It’s good to know so many people still believe in the rule of law.

Robert Shibley reports at the FIRE blog.

Nationwide Survey Shows Overwhelming Support for FIRE’s Position on Due Process, Right to Counsel

With sexual assault on campus so much in the news lately, and with FIRE’s concerns about campus due process increasingly being recognized as real problems that need to be addressed as part of the reform process, it has so far been hard to know where the average American voter stands on the issues.

That’s why FIRE was pleased to see the results of a newly released poll on the topic of campus due process. The poll, conducted by the firm of Penn Schoen Berland (founded by Bill and Hillary Clinton pollster and adviser Mark Penn), was commissioned by the Fraternity and Sorority Political Action Fund.
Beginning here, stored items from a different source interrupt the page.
Estimates, from a fitted model

Columns: ML-estimated static dielectric constant; ML-estimated point of fusion [K]; ML-estimated band gap [eV]; ML-estimated highest zone-centre phonon frequency [wavenumbers]
Eu2CdSnO6 = 16.8 1940 2.98 647
Mg8Al3P5O25 = 6.2 1741 7.86 1174
N2OZr2 = 24.4 2609 2.89 715
AgLuWSO8 = 11.0 1175 3.56 1170
SrLa2In2O7 = 25.1 2068 4.06 666
LiMgVS4 = 10.0 1074 1.55 493
Sr5Eu6Dy4Co3O23 = 18.3 2032 2.71 647
PrTaGeO6 (Pnma) = 28.9 1942 4.17 893
SrS3 = 11.3 1068 2.48 472
Sr4NdBi3O10 = 22.8 1536 3.12 645
AgVHg2O4 = 11.8 1144 2.14 796
BaO4PRb = 10.1 1531 7.12 1044
LiMg0.94Zn0.06VO4 = 8.7 1422 3.35 902
TmInO3 = 12.1 2344 3.75 633
SrNbO2As (I4/mcm) = 37.2 1810 0.89 626
Ho0.99Ag0.01MnO3 = 17.3 2108 1.34 646
Ni0.513Fe1.9696Ca0.4924O4 (Fd-3m) = 14.9 1754 1.87 700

Ce(111) on NaTaO3(120) by ML-r2SCAN+rVV10 with HSE06 band edges -> electron Schottky barrier -0.11 eV
Zn(0001) on CaF2(111) by ML-r2SCAN+rVV10 with HSE06 band edges -> electron Schottky barrier 3.68 eV
La(001) on Y2Si2O7(110) by ML-r2SCAN+rVV10 with HSE06 band edges -> electron Schottky barrier 1.35 eV
Ni(111) on KBr(001) (rock salt structure) by ML-r2SCAN+rVV10 with HSE06 band edges -> electron Schottky barrier 2.15 eV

Estimates from a network trained on simulations for possibly hypothetical materials

Sc15Ta16O60(AsO4) in C2 | ML-HSE06 | predicted band gap: 4.16 eV
Cs3Mn2Bi2Cl15 in P4/mbm | ML-HSE06 | predicted band gap: 1.27 eV
copper scandium sulfide CuScS₂ in #156 | ML-HSE06+D3 | predicted band gap: 1.87 eV
intermetallic Rh₂Pt in #62 | ML-HSE06 | predicted band gap: 0.00 eV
Estimates, from a fitted model

Columns: ML-estimated elastic constant C11 [GPa]; ML-estimated formation enthalpy [eV/atom]; ML-estimated highest phonon frequency [cm⁻¹]
SiZn$_{2}$, 140 -0.06 263
B$_{2}$MnPt$_{2}$, 290 -0.30 677
Ta$_{2.95}$Ge$_{0.05}$Sn$_{0.9}$, 280 -0.12 199
Mo0.5V0.5, 370 -0.12 287
LaAl$_{0.9}$Fe$_{0.1}$O$_{3}$, 320 -3.60 756
Dy$_{2}$Hf$_{2}$In$_{2}$O$_{9}$Se, 240 -3.10 700
KNbTe3 (Pm-3m), 49 -0.70 218
MgSmSn, 110 -0.67 248
Bi$_{3}$Na$_{2}$O$_{13}$Ta$_{3}$, 130 -2.31 900
Ti0.17V0.83, 190 -0.04 290
Sr5H2Au6F26, 60 -2.33 903
Nd$_{0.8}$Eu$_{0.2}$, 40 -0.03 112
LiPrS$_{8}$W$_{3}$, 130 -1.16 476
Al$_{3}$I (Fm-3m, No. 225), 69 -0.23 334
MnNb (Im-3m, No. 229), 300 -0.15 244
BrMo, 47 -0.44 287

The entire agenda of key findings is available online, but we’d like to point out some of the more interesting findings of this poll of 1,021 likely voters. (The margin of error is +/- 3.07 percent.)

The poll’s headline finding was that 91 percent of likely voters believed that local law enforcement, not college administrators, “should be primarily in charge of investigating alleged sexual assaults on college campuses.” While FIRE has been criticized for taking this position (including by opposing advocates at a Congressional hearing today), we had a feeling—and a great deal of anecdotal evidence—that most people agreed with us that when it comes to sexual crimes, law enforcement should be taking the lead.